When you find yourself in this situation, you should act very quickly. As a first step, you should gather some information by considering the actual value of the home and the total amount owed to reinstate and to payoff the mortgage (these sums are different than your principal balance owed). Then, this information will help you decide whether you want to focus on “retention” or “liquidation.” Retention options focus on paying the loan current and keeping the home. Liquidation options focus on selling the home and paying off the debt.
Your next step is to contact your mortgage lender to discuss y the options available to prevent a foreclosure. Sometimes, mortgage lenders offer no options other than a full reinstatement to bring the loan current or a full payoff of the entire debt. However, some lenders are willing to explore options that would allow you to cure the default. These options can include, but are not limited to: forbearance plans, repayment agreements, and loan modifications.

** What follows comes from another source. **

"face": "(110)", "cells_in_the_ending": 1, "outer_planes_before_relaxing": "F, F at 0.6 Å, Pd₂F₂ at 1.8 Å, F₂ at 2.1 Å (the cut goes through a plane of F₂, and leaves it partly filled, with F)", "on_the_relaxed_bare_face": "each element's outermost atom lies at a depth of 0.0 Å for F and 1.8 Å for Pd", "hse06_gap_eV": 2.96, "r2scan_rvv10_gap_without_spin_orbit_coupling_eV": 1.27, "spin_orbit_coupling_included": true, "bare_ionisation_energy_eV": 10.72, "bare_electron_affinity_eV": 7.77}, "film": {"formula": "SrBi2Ta2O9", "space_group": "Cmc2_1", "lattice_lengths_A": [24.755, 5.533, 5.518], "face": "(110)", "cells_in_the_ending": 1, "outer_planes_before_relaxing": "O, BiO at 1.0 Å, TaO₂ at 1.5 Å, SrO₂ at 1.9 Å (the cut goes through a plane of BiO₃, and leaves it partly filled, with O)", "on_the_relaxed_bare_face": "each element's outermost atom lies at a depth of 0.0 Å for O, 0.9 Å for Bi, 1.1 Å for Ta and 1.3 Å for Sr", "note": "The lattice lengths are the unstrained crystal's, and the bare levels the strained film's.", "hse06_gap_eV": 3.74, "r2scan_rvv10_gap_without_spin_orbit_coupling_eV": 2.9, "spin_orbit_coupling_included": true, "bare_ionisation_energy_eV": 7.34, "bare_electron_affinity_eV": 3.61}, "fit": "1 cell of SrBi₂Ta₂O₉(110) on 2 of PdF₄(110), with [001] along [001], in 73.2 Å² and 252 atoms; the film is strained by +3.4% and +1.2% in the plane and −1.1% along its normal", "values": {"valence_offset_eV": 0.66, "conduction_offset_eV": 1.44, "work_of_separation_J_per_m2": 1.43, "shortest_distance_across_A": 1.9, "interface_dipole_eV": -2.72, "alignment": "staggered (type II), with the lower conduction edge in PdF₄ and the higher valence edge in SrBi₂Ta₂O₉"}, "standard_errors": {"valence_offset_eV": 0.31, "conduction_offset_eV": 0.31, "interface_dipole_eV": 0.02, "shortest_distance_across_A": 0.06}, "definitions": {"valence_offset_eV": "The film's valence edge less the substrate's.", "conduction_offset_eV": "The film's conduction edge less the substrate's.", "work_of_separation_J_per_m2": "The energy to part the interface into two relaxed slabs, with the film still strained.", "shortest_distance_across_A": "The shortest distance between an atom of the substrate and one of the film.", "interface_dipole_eV": "How far joining raises the film's levels against the substrate's, from where a common vacuum level puts them.", "standard_errors": "Rough allowances for tied endings, a field in a slab, charge in r²SCAN's bands or a semimetal's gap on the k-mesh. They aren't statistical, and leave out the method's own error."}, "search": ["the learned potential PET-MAD, with D3's dispersion, relaxed 96 placings of 3 pairs of endings, and has a work of separation of 1.66 J/m² for this one", "PdF₄ ends, before relaxing and in one cell of its face, in F, F at 0.6 Å, Pd₂F₂ at 1.8 Å, F₂ at 2.1 Å (the cut goes through a plane of F₂, and leaves it partly filled, with F)", "SrBi₂Ta₂O₉ ends, before relaxing and in one cell of its face, in O, BiO at 1.0 Å, TaO₂ at 1.5 Å, SrO₂ at 1.9 Å (the cut goes through a plane of BiO₃, and leaves it partly filled, with O)"], "other_endings": ["in the same DFT with SrBi₂Ta₂O₉ ending in BiO, O at 0.4 Å, O at 0.7 Å, Ta at 1.2 Å (the cut goes through a plane of BiO₃, and leaves it partly filled, with BiO), which ranks 0.02 J/m² behind: valence offset +1.28 eV, conduction offset +2.06 eV, dipole −2.68 eV and work of separation 1.44 J/m², with a bare ionisation energy of 6.77 eV for SrBi₂Ta₂O₉ and O–Pd nearest across (its joined cell's furthest atom, of O, moved 0.77 Å; less sure, for a field in a slab, next to no gap in the joined cell and states deep in a bare slab's gap)", "in the same DFT with SrBi₂Ta₂O₉ ending in O, BiO at 0.8 Å, TaO₂ at 1.3 Å, SrO₂ at 1.7 Å (the cut goes through a plane of BiO₂, and leaves it partly filled, with O), which ranks 0.05 J/m² behind: valence offset +1.47 eV, conduction offset +2.25 eV, dipole −2.08 eV and work of separation 1.37 J/m², with a bare ionisation energy of 7.17 eV for SrBi₂Ta₂O₉ and O–Pd nearest across (its joined cell's furthest atom, of O, moved 0.70 Å; less sure, for a field in a slab, next to no gap in the joined cell and states deep in a bare slab's gap)", "another pair of endings ties with the first, in this ranking or in the potential's alone, so its values could have come first"], "bonding": "shortest distance across 1.90 Å (O–Pd, the film's atom first); contacts within 1.17 times their covalent radii and 0.7 Å of both atoms' shortest: O–Pd 2.7 per nm² at 1.90–2.02 Å, Ta–F 2.7 per nm² at 2.01–2.17 Å, Sr–F 4.1 per nm² at 2.46–2.57 Å", "structure": {"cell_A": [[5.586, 0.0, 0.0], [0.0, 13.11, 0.0], [0.0, 0.0, 60.48]], "symbols": "F F F F Pd Pd F F F F F F F F Pd Pd F F F F F F F F Pd Pd F F F F F F F F Pd Pd F F F F F F F F Pd Pd F F F F F F F F Pd Pd F F F F F F F F Pd Pd F F F F F F F F Pd Pd F F F F F F F F Pd Pd F F F F F F F F Pd Pd F F F F F F F F Pd Pd F F F F F F F F Pd Pd F F F F F F F F Pd Pd F F F F F F F F Pd Pd F F F F O O Bi O Ta O O Sr O Ta O O O Bi Bi O O O Ta O Sr O O Ta O O Bi O O Bi O O Ta O O Sr O Ta O O O Bi Bi O O O Ta O Sr O O Ta O O Bi O O Bi O O Ta O O Sr O Ta O O O Bi Bi O O O Ta O Sr O O Ta O O Bi O O Bi O O Ta O O Sr O Ta O O O Bi Bi O O O Ta O Sr O O Ta O Bi O O", "substrate_atoms": 140, "positions_from_the_learned_potential_A": [[5.56, 5.59, 7.6], [0.2, 2.62, 8.03], [4.19, 0.56, 9.25], [1.39, 0.6, 9.3], [5.47, 5.81, 9.43], [1.31, 2.52, 9.49], [1.38, 4.46, 9.63], [4.21, 4.48, 9.59], [0.03, 2.36, 10.81], [2.75, 2.42, 10.87], [5.54, 6.06, 11.42], [2.83, 6.07, 11.46], [1.42, 3.99, 12.6], [4.18, 4.02, 12.6], [2.7, 2.67, 12.8], [4.1, 5.95, 12.79], [4.19, 1.32, 12.96], [1.43, 1.35, 12.99], [2.84, 5.82, 14.14], [0.0, 5.83, 14.15], [2.79, 2.93, 14.72], [0.05, 2.94, 14.73], [4.24, 0.86, 15.89], [1.4, 0.87, 15.89], [5.5, 6.08, 16.07], [1.31, 2.8, 16.07], [1.4, 4.73, 16.25], [4.24, 4.74, 16.26], [0.05, 2.66, 17.41], [2.79, 2.67, 17.42], [0.0, 6.32, 18.0], [2.84, 6.33, 18.0], [1.44, 4.26, 19.16], [4.19, 4.26, 19.17], [2.71, 2.92, 19.35], [4.11, 6.2, 19.35], [4.19, 1.57, 19.52], [1.44, 1.58, 19.53], [2.84, 6.06, 20.69], [0.0, 6.07, 20.7], [2.79, 3.17, 21.27], [0.05, 3.18, 21.28], [4.24, 1.1, 22.44], [1.4, 1.11, 22.45], [5.5, 6.32, 22.62], [1.31, 3.04, 22.62], [1.4, 4.97, 22.8], [4.24, 4.98, 22.81], [0.05, 2.9, 23.96], [2.79, 2.91, 23.97], [0.0, 0.01, 24.55], [2.84, 0.02, 24.55], [1.5, 4.52, 25.65], [4.2, 4.52, 25.72], [2.72, 3.17, 25.9], [4.11, 6.45, 25.9], [4.17, 1.77, 26.09], [1.42, 1.86, 26.03], [2.85, 6.32, 27.24], [0.03, 6.41, 27.25], [2.75, 3.39, 27.87], [0.11, 3.79, 27.7], [4.02, 1.29, 28.7], [1.11, 1.35, 28.5], [5.36, 0.08, 29.11], [1.2, 3.21, 29.11], [1.31, 5.11, 29.63], [4.12, 5.41, 29.38], [5.28, 3.12, 30.24], [5.21, 0.83, 30.93], [5.56, 12.15, 7.6], [0.2, 9.18, 8.03], [4.19, 7.11, 9.25], [1.39, 7.15, 9.3], [5.47, 12.36, 9.43], [1.31, 9.08, 9.49], [1.38, 11.01, 9.63], [4.21, 11.03, 9.59], [0.03, 8.91, 10.81], [2.75, 8.97, 10.87], [5.54, 12.61, 11.42], [2.83, 12.63, 11.46], [1.42, 10.54, 12.6], [4.18, 10.57, 12.6], [2.7, 9.22, 12.8], [4.1, 12.5, 12.79], [4.19, 7.88, 12.96], [1.43, 7.9, 12.99], [2.84, 12.38, 14.14], [0.0, 12.39, 14.15], [2.79, 9.48, 14.72], [0.05, 9.49, 14.73], [4.24, 7.41, 15.89], [1.4, 7.42, 15.89], [5.5, 12.63, 16.07], [1.31, 9.36, 16.07], [1.4, 11.29, 16.25], [4.24, 11.3, 16.26], [0.05, 9.22, 17.41], [2.79, 9.23, 17.42], [0.0, 12.88, 18.0], [2.84, 12.89, 18.0], [1.44, 10.81, 19.16], [4.19, 10.82, 19.17], [2.71, 9.47, 19.35], [4.11, 12.75, 19.35], [4.19, 8.13, 19.52], [1.44, 8.14, 19.53], [2.84, 12.61, 20.69], [0.0, 12.62, 20.7], [2.79, 9.72, 21.27], [0.05, 9.73, 21.28], [4.24, 7.65, 22.44], [1.4, 7.66, 22.45], [5.5, 12.87, 22.62], [1.31, 9.59, 22.62], [1.4, 11.53, 22.8], [4.24, 11.53, 22.81], [0.05, 9.46, 23.96], [2.79, 9.47, 23.97], [0.0, 6.56, 24.55], [2.84, 6.57, 24.55], [1.39, 11.0, 25.71], [4.17, 11.02, 25.66], [2.68, 9.7, 25.93], [4.08, 12.94, 25.88], [4.18, 8.38, 26.09], [1.41, 8.39, 26.15], [2.78, 12.73, 27.18], [5.48, 12.59, 27.29], [2.76, 9.96, 27.82], [0.18, 10.04, 28.06], [4.31, 8.05, 29.01], [1.42, 7.98, 29.34], [5.52, 6.66, 29.2], [1.34, 9.99, 29.52], [1.28, 12.0, 29.61], [4.1, 11.94, 29.78], [4.97, 10.31, 32.04], [5.33, 6.84, 31.07], [5.38, 2.29, 52.88], [5.34, 6.16, 52.09], [1.51, 12.26, 51.97], [3.48, 0.29, 51.92], [4.02, 2.1, 51.7], [3.54, 4.07, 51.73], [0.08, 10.62, 51.25], [1.06, 4.06, 51.6], [2.72, 10.68, 51.24], [4.09, 5.91, 50.82], [5.12, 2.15, 50.2], [2.3, 2.16, 50.37], [3.85, 7.64, 50.1], [1.43, 9.13, 50.24], [4.28, 11.42, 49.85], [1.02, 12.84, 50.0], [5.22, 5.1, 49.6], [2.36, 5.33, 49.64], [1.1, 1.44, 49.07], [5.49, 9.87, 48.73], [3.79, 3.35, 48.52], [2.72, 9.91, 48.63], [1.04, 3.29, 48.28], [1.1, 5.43, 48.19], [0.83, 7.27, 48.17], [5.18, 0.95, 47.79], [4.28, 8.32, 47.86], [2.4, 0.97, 47.72], [5.13, 5.14, 46.92], [1.45, 10.8, 46.8], [2.33, 5.1, 46.71], [3.79, 11.84, 46.43], [3.87, 0.6, 46.39], [3.81, 2.78, 46.17], [5.49, 9.33, 46.04],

In some cases, liquidation of the home is the only option. If you have a desirable home with more equity than debt, you can probably sell the home and payoff the loan. If that cannot happen, though, your mortgage lender might be willing to work with you on liquidation options. These options can include, but are not limited to: a deed in lieu of foreclosure, a short sale, or a consent to judgment with a deficiency waiver (or, forgiveness of the debt owed in exchanging for allowing the home’s foreclosure).
Facing foreclosure during a divorce can be very challenging. It is important to work quickly with your lender to explore viable options. And, if you are uncomfortable, find counsel with experience in both divorce law and foreclosure law.